### QUESTIONS
#1 Using the text below on the Finance Bill, 2020 and co-operative societies, give short answers to these questions.
(a) To what rate, before surcharge and cess, did Nirmala Sitharaman propose reducing the tax on co-operative societies?
(b) Who analyses the implications of Section 115BAD?
(c) According to the last paragraph, from whom has Budget 2020 garnered mixed feelings?
#2 List every amount of money in rupees (Rs.) that appears in the text below on the Finance Bill, 2020 and co-operative societies.

--- PAGE TEXT ---

Finance Bill, 2020 has proposed a major concession and in order to bring uniformity between the co-operative societies and corporates, Finance Minister Nirmala Sitharaman proposed reduction of tax on Co-operative societies to 22 per cent plus surcharge and cess with no exemptions / deductions, from 30 per cent at present. Further to enlarge the scope of the section 194A(3)(v) , Finance Bill 2020 proposes co-operative societies are liable to deduct tax.
Author, CA Ashok Mudnur analyses the implications of Section 115BAD and infers that post Budget 2020, if a resident Co-operative bank opts to pay Tax under the new regime, it will save 9.77% on income tax. The Author cautions Co-operative Societies that exemption u/s 80P may be denied to those who have violated provisions of State Co-operative laws, hence it would be wise to choose new tax regime 115BAD. Presently, interest credited or paid by a co-operative society to a member or to any other co-operative society is not liable for tax deduction at source in view of section 194A(3)(v). The Author examines the impact of the proposed amendment in Sec. 194A(3)(v) w.e.f 01.04.2020, and points out that now Big Co-operative societies, having gross receipts exceeds Rs. 50 crore during the last financial year, would be required to deduct tax from interest credited or paid if the amount of interest is more than Rs. 50,000 in case of payee being a senior citizen and Rs. 40,000 in any other case;
A New Tax Regime for Co-operative Societies- Big Thumb-up!
It is no secret that Budget 2020 has garnered mixed feelings from taxpayers. For some it has benefited and among them are the Co-operative Societies engaged in Banking Business. A new optional section 115BAD had been introduced which the Co-operative Societies have to choose.

--- SUPPLIED DATA ---

Simulation summary

(100)-oriented CaCuSn surface (P4/nmm), 4.4 Å thick film; SOGGA; calculated band gap: 0.00 eV
(11-20)-oriented LaAuGe surface (P-6m2), 4.4 Å thick film; DFT-HSE06; calculated band gap: 0.00 eV
Ba3Ga2, (110) film, about 12 Å thick, with Sr for the outermost Ba; DFT-HSE06; calculated band gap: 0.00 eV
(100)-oriented CSi7 surface (C2/m), 7.5 Å thick film; DFT-r2SCAN; calculated band gap: 0.00 eV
Calculated properties

ordered IrIn0.2Al0.8 (No. 123), Tl substituting for In (TlIn), 1 out of 4 by DFT-PBEsol -> DOS within ~0.4 eV of EF 0.226 states/eV per atom
Cr5B2Ge (I4/mcm), neutral C interstitial, 32-atom cell by SCAN -> DOS within ~0.4 eV of EF 0.896 states/eV per atom
V6CrGe (No. 200), neutral vanadium vacancy defect (Va_{V}), cell size N_atoms = 32 by DFT-PBEsol -> DOS within ~0.4 eV of EF 1.039 states/eV per atom
CoPt2Ni3 (P3m1), (11-20) surface, 7.9 Å film by DFT-PBEsol -> vacuum work function 4.93 eV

First-principles data

r2SCAN+U+rVV10 predicts that monoclinic Co5FeO12 [#12] has an average Bader charge of Co of 1.65 e, an average Bader charge of Fe of 1.99 e and an average Bader charge of O of -0.85 e.
r²SCAN predicts that orthorhombic B2Ir2NpRh [#65] has a plasma frequency of 3.93 eV, a √⟨v_F²⟩ of 4.46 ×10⁵ m/s, a product of electrical resistivity ρ and carrier mean free path λ of 15.3 ×10⁻¹⁶ Ω m², a min. plasma freq. of 2.70 eV, a plasma frequency along the direction where it is highest of 5.28 eV and an electrical resistivity times electron mean free path (ρ·λ) for transport along the best axis of 8.67 ×10⁻¹⁶ Ω m².
r²SCAN gives rhombohedral Cu3F12PdRb2 [#166] a cell volume per atom of 15 Å³/atom.
r²SCAN gives hexagonal AsGe3LaRh6 [#187] an avg. Im ε_inter for λ from 800 to 2500 nm of 28.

Calculated properties

- GaN (space group P63mc), (11-20) PSF, one half-crystal displaced by 1/2[1-101] relative to the other: HSE06 on r²SCAN geometries (remark: not checked against measurements) fault energy per unit area 998 mJ/m²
Computed values

Y₃Mg₃PtGe₂ (P6̄2m, no. 189)
functional: r²SCAN
average Bader volume of Y: 17.0 Å^3
average Bader volume of Mg: 7.0 Å^3
average Bader volume of Pt: 47.8 Å^3
average Bader volume of Ge: 37.4 Å^3

MgNi₂O₄ (Cm, no. 8)
functional: r²SCAN+U
average Bader volume of Mg: 5.1 Å^3
average Bader volume of Ni: 7.8 Å^3
average Bader volume of O: 12.2 Å^3

W₅Mo₆Cr (Immm, no. 71)
functional: r²SCAN
average Bader volume of W: 16.5 Å^3
average Bader volume of Mo: 15.2 Å^3
average Bader volume of Cr: 11.7 Å^3

Ag₄In₅Ga (C2/m, no. 12)
functional: r²SCAN
average Bader volume of Ag: 20.7 Å^3
average Bader volume of In: 23.4 Å^3
average Bader volume of Ga: 17.0 Å^3

Sr2Pd2Si (Fdd2)
functional: r²SCAN
average Bader volume of Sr: 19.9 Å^3
average Bader volume of Pd: 26.5 Å^3
average Bader volume of Si: 24.6 Å^3

VMnPd2 (P4/mmm)
functional: r²SCAN
average Bader volume of V: 10.9 Å^3
average Bader volume of Mn: 11.7 Å^3
average Bader volume of Pd: 17.8 Å^3

manganese(III) oxide (Mn₂O₃) (R3̄, no. 148)
functional: r²SCAN+U
average Bader volume of Mn: 8.2 Å^3
average Bader volume of O: 11.2 Å^3

BaSm₂O₄ (Pnma, no. 62)
functional: r²SCAN
average Bader volume of Ba: 23.0 Å^3
average Bader volume of Sm: 15.7 Å^3
average Bader volume of O: 15.4 Å^3

Rb₂TeSe₄ (C2/m, no. 12)
functional: r²SCAN+rVV10
average Bader volume of Rb: 27.5 Å^3
average Bader volume of Te: 34.5 Å^3
average Bader volume of Se: 33.4 Å^3

Y₂ScGaO (P4/mmm, no. 123)
functional: r²SCAN
average Bader volume of Y: 17.2 Å^3
average Bader volume of Sc: 14.0 Å^3
average Bader volume of Ga: 35.8 Å^3
average Bader volume of O: 12.2 Å^3

URu₃B₂ (P6/mmm, no. 191)
functional: r²SCAN
average Bader volume of U: 18.5 Å^3
average Bader volume of Ru: 14.6 Å^3
average Bader volume of B: 7.5 Å^3

ZrMn₃Rh₄ (Im3̄m, no. 229)
functional: r²SCAN
average Bader volume of Zr: 11.9 Å^3
average Bader volume of Mn: 11.1 Å^3
average Bader volume of Rh: 18.6 Å^3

Simulation summary

Hf5Si (R32), on the lattice of Ti5Si / r2SCAN+rVV10 / theoretical bandgap energy 0.00 eV
gallium monosulfide (GaS) (R-3m), -1% uniaxial strain along [11-20] / PBEsol on HSE06 bands+SOC / orientation-averaged electron mobility at 300 K 83.53 cm² V⁻¹ s⁻¹ / electron mobility along the stress direction at 300 K 53.80 cm² V⁻¹ s⁻¹ / average μe perpendicular to the stress direction at T = 300 K 98.39 cm² V⁻¹ s⁻¹ / p-type carrier mobility at 300 K (orientational average) 65.06 cm² V⁻¹ s⁻¹ / longitudinal hole mobility μh (along the stress, T = 300 K) 18.20 cm² V⁻¹ s⁻¹ / μp (⊥ stress, avg., 300 K) 88.49 cm² V⁻¹ s⁻¹; vs experimental value: unstrained GaS (P63/mmc): electron mobility = 12 cm²/(V s) (Hall mobility), hole mobility = 80 cm²/(V s)
CuSi (Immm), at 5 GPa / HSE06 / V/N 13.6 Å3/atom
MgYPt2 (P4/mmm) / PET-MAD-S 1.6 (machine-learned potential) (remark: without LO-TO splitting) / highest optical phonon frequency at Γ 292 1/cm
ZnNiAgSr (R3m) / MS2 / average DOS within approximately ±0.2 eV of the Fermi level 0.529 states/eV per atom / average band velocity magnitude at EF 5.029 10⁵ m/s
Ba2Sr2AsSbI2 (P2/m) / r2SCAN (remark: doubtful) / reciprocal of the direction-averaged inverse hole effective mass 0.740 m0
MgInAlO4 (R3m), +2% uniaxial strain along [0001] / PET-MAD-S 1.6+D3(BJ) (machine-learned potential) / total energy per atom referenced to zero strain 3.072 meV/atom / σ (uniaxial, tension positive) 4.394 GPa
CdCaSrBa2 (P4/mmm) / HISS+SOC / average DOS within approximately ±0.2 eV of the Fermi level 1.369 states/eV per atom
Ag2SnH6 (Fm-3m) / PET-OMat-S (machine-learned potential) / V/N 11.2 Å3/atom
SnInAg2Sb2 (Cm) / optB88-vdW / V/N 25.6 Å3/atom
AuAgLa2 (R3m) / WC / average DOS within approximately ±0.2 eV of the Fermi level 1.293 states/eV per atom / average band velocity magnitude at EF 1.846 10⁵ m/s
KAgCdSeS (P-1) / PBEsol / formation energy from the elements -0.64 eV per atom
ordered KBaAs0.5P0.5 (P-4m2) / r2SCAN / εs 9.8
CoTiSi (P-62m), +2.4% uniaxial strain along [11-20] / PET-MAD-S 1.6 (machine-learned potential) (remark: without LO-TO splitting) / highest optical phonon frequency at Γ 434 1/cm
Ag2CdSiS4 (Pmn21), -0.8% biaxial strain in the (010) plane / PET-OMAD-S+D3(BJ) (machine-learned potential) (remark: without LO-TO splitting) / highest optical phonon frequency at Γ 532 1/cm
ZrSrO2Se (P4mm) / PBEsol / formation energy from the elements -2.84 eV per atom
BiNb2K3O9 (P-3m1) / vdW-DF3-opt1 / V/N 13.3 Å3/atom
CuMgSr (P4/nmm) / r2SCAN+SOC / formation energy from the elements -0.03 eV per atom
CdBeGe2As4 (I-4), +1% uniaxial strain along [001] / PBEsol / frequency of the lowest Γ-point optical mode (negative values denote imaginary frequencies) 63.97 1/cm
Cd3HgS2Se2 (R3m), +2% biaxial strain in the (10-10) plane / PET-MAD-S 1.6 (machine-learned potential) / total energy per atom referenced to zero strain 4.854 meV/atom / mean in-plane normal stress in the tension-positive convention 1.404 GPa
Pt3ZrS8 (P-3m1) / HSE06+D3(BJ) / C13 28.56 GPa / C33 41.76 GPa / C44 22.37 GPa / ν_VRH 0.252
MoNb7Ta4 (I4/mmm) / HSE06 / V/N 17.7 Å3/atom
GaRuSr2 (R3m), +1.5% biaxial strain in the (0001) plane / WC+SOC / average DOS within approximately ±0.2 eV of the Fermi level 0.840 states/eV per atom / average band velocity magnitude at EF 3.469 10⁵ m/s
Zn2Mg3Cu (Amm2) / PET-OMat-S (machine-learned potential) / Hill shear modulus 22.69 GPa / isotropic Young's modulus in the Voigt–Reuss–Hill (VRH) scheme 57.89 GPa / ν_VRH 0.276 / longitudinal acoustic velocity (polycrystalline average) 4.253 km/s / transverse elastic wave velocity in the polycrystal 2.366 km/s / Debye characteristic temperature from elastic data 298.0 K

compound; symmetry; method; volume [Å³/atom]; lab value
rock-salt GaAs; Fm-3m; DFT-HSE06; 18.9; GaAs (F-43m): volume 22.59 Å³/atom (diffraction)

First-principles data

formula & case & functional & remark & ¹¹⁵In NMR quadrupolar coupling parameter C_Q [MHz] \\
\hline
amorphous InGaZnO4 of low density (4.75 g/cm³) & In atom (bonded to 4 O and 1 H; to 5 O without the defect; 2.23 Å from the defect) at an O vacancy holding one H (charge -1; as H on metal; the missing O was bonded to 2 In and 1 Ga; nearest metals Ga at 1.8 Å, In at 2.2 Å, Zn at 2.7 Å, Ga at 3.0 Å and In at 3.2 Å) & HSE06 on r²SCAN geometries & such values missed their lab check, which had only other elements; a learned potential made the glass; it may ionize in a larger cell; metals trap two of the electrons, and in HSE06 such forms are almost never as stable as charge +1 & 264 \\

---

### ANSWERS BY ITEM
#1
(a) 22 per cent
(b) CA Ashok Mudnur
(c) Taxpayers

#2
Rs. 50 crore
Rs. 50,000
Rs. 40,000